Receiving authority to explore the Mississippi to its mouth, as well as a grant made in 1675 of Fort Frontenac and surrounding lands as a seigniory, La Salle returned from France in 1678, and began the wonderful career that will hand his name down through countless years as the greatest explorer in the annals of America. He allied with him Tonty and Father Hennepin, the latter already known, as we have seen, along the Niagara frontier.

La Salle at once advanced to Fort Frontenac, which was to be his point of rendezvous and eastern base of supplies. His first act was to fortify this point strongly as though already foreseeing the recall of the sturdy Frontenac and the consequential uprising of the slumbering Iroquois.

The plan of Fort Frontenac published by Faillon shows that Frontenac's hasty palisades were replaced by La Salle with hewed stone on at least two landward sides, and within were to be found a barrack, bakery, and mill; by 1780 fourteen families replaced the four lone habitans left at the fort in 1677; his improvements had cost La Salle thirty-five thousand francs. In Parkman's graphic words we see La Salle reigning

the autocrat of his lonely little empire, as feudal lord of the forests around him, commander of a garrison raised and paid by himself, founder of the mission, patron of the church. But he had no thought of resting here. He had gained what he sought, a fulcrum for bolder and broader action. His plans were ripened and his time was come. He was no longer a needy adventurer, disinherited of all but his fertile brain and his intrepid heart. He had won place, influence, credit, and potent friends. Now, at length, he might hope to find the long-sought path to China and Japan, and secure for France those boundless regions of the west.[20]

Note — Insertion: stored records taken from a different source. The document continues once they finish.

Computed values

neutral Mo atom interacting with a neutral Cs atom in vacuum, lowest electronic state found, relative to the separate atoms
functional: scalar-relativistic ωB97M-V
remark: not checked against measurements
interatomic potential energy U(r) at r = 0.35 Å: 8729.0 eV
interatomic potential energy U(r) at r = 0.4 Å: 6014.2 eV
interatomic potential energy U(r) at r = 0.45 Å: 4336.7 eV
interatomic potential energy U(r) at r = 0.5 Å: 3225.1 eV
interatomic potential energy U(r) at r = 0.6 Å: 1848.9 eV
interatomic potential energy U(r) at r = 0.7 Å: 1074.1 eV

an isolated pair of neutral Co and Rb atoms, lowest electronic state found, relative to the separate atoms
functional: scalar-relativistic ωB97M-V
remark: not checked against measurements
interatomic potential energy U(r) at r = 0.6 Å: 906.1 eV
interatomic potential energy U(r) at r = 0.7 Å: 529.9 eV
interatomic potential energy U(r) at r = 0.8 Å: 301.2 eV
interatomic potential energy U(r) at r = 0.9 Å: 175.2 eV
interatomic potential energy U(r) at r = 1 Å: 105.7 eV
interatomic potential energy U(r) at r = 1.1 Å: 65.65 eV

neutral Sc atom interacting with a neutral Rb atom in vacuum, lowest electronic state found, relative to the separate atoms
functional: scalar-relativistic Hartree-Fock
remark: not checked against measurements
interatomic potential energy U(r) at r = 0.6 Å: 798.3 eV
interatomic potential energy U(r) at r = 0.7 Å: 502.6 eV
interatomic potential energy U(r) at r = 0.8 Å: 326.9 eV
interatomic potential energy U(r) at r = 0.9 Å: 214.4 eV
interatomic potential energy U(r) at r = 1 Å: 143.5 eV
interatomic potential energy U(r) at r = 1.1 Å: 98.62 eV

neutral Cl atom interacting with a neutral Sc atom in vacuum, lowest electronic state found, relative to the separate atoms
functional: scalar-relativistic LDA
remark: not checked against measurements
interatomic potential energy U(r) at r = 1 Å: 74.78 eV
interatomic potential energy U(r) at r = 1.1 Å: 49.06 eV
interatomic potential energy U(r) at r = 1.2 Å: 32.31 eV
interatomic potential energy U(r) at r = 1.3 Å: 19.79 eV
interatomic potential energy U(r) at r = 1.4 Å: 11.21 eV
interatomic potential energy U(r) at r = 1.5 Å: 5.255 eV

La Salle now pushed his impetuous campaign, showing as much foresight as daring in this conception. To hold the golden West in fee three important projects at once demanded attention: fitting out two ships, one for Lake Ontario and one for the upper Niagara River and the lakes from which its waters came, and the acquiring at some proper rendezvous of the first invoice of furs. A brigantine of ten tons was building simultaneously with Fort Frontenac, and in the fall of the year (1678) was ready for its cargo of material for a sister-ship to be built above the great falls. A party in canoes, carrying some six thousand francs' worth of goods, had gone forward to the further lakes to engage and secure from the Indian tribes provisions for the expedition and a consignment of furs for the homeward voyage.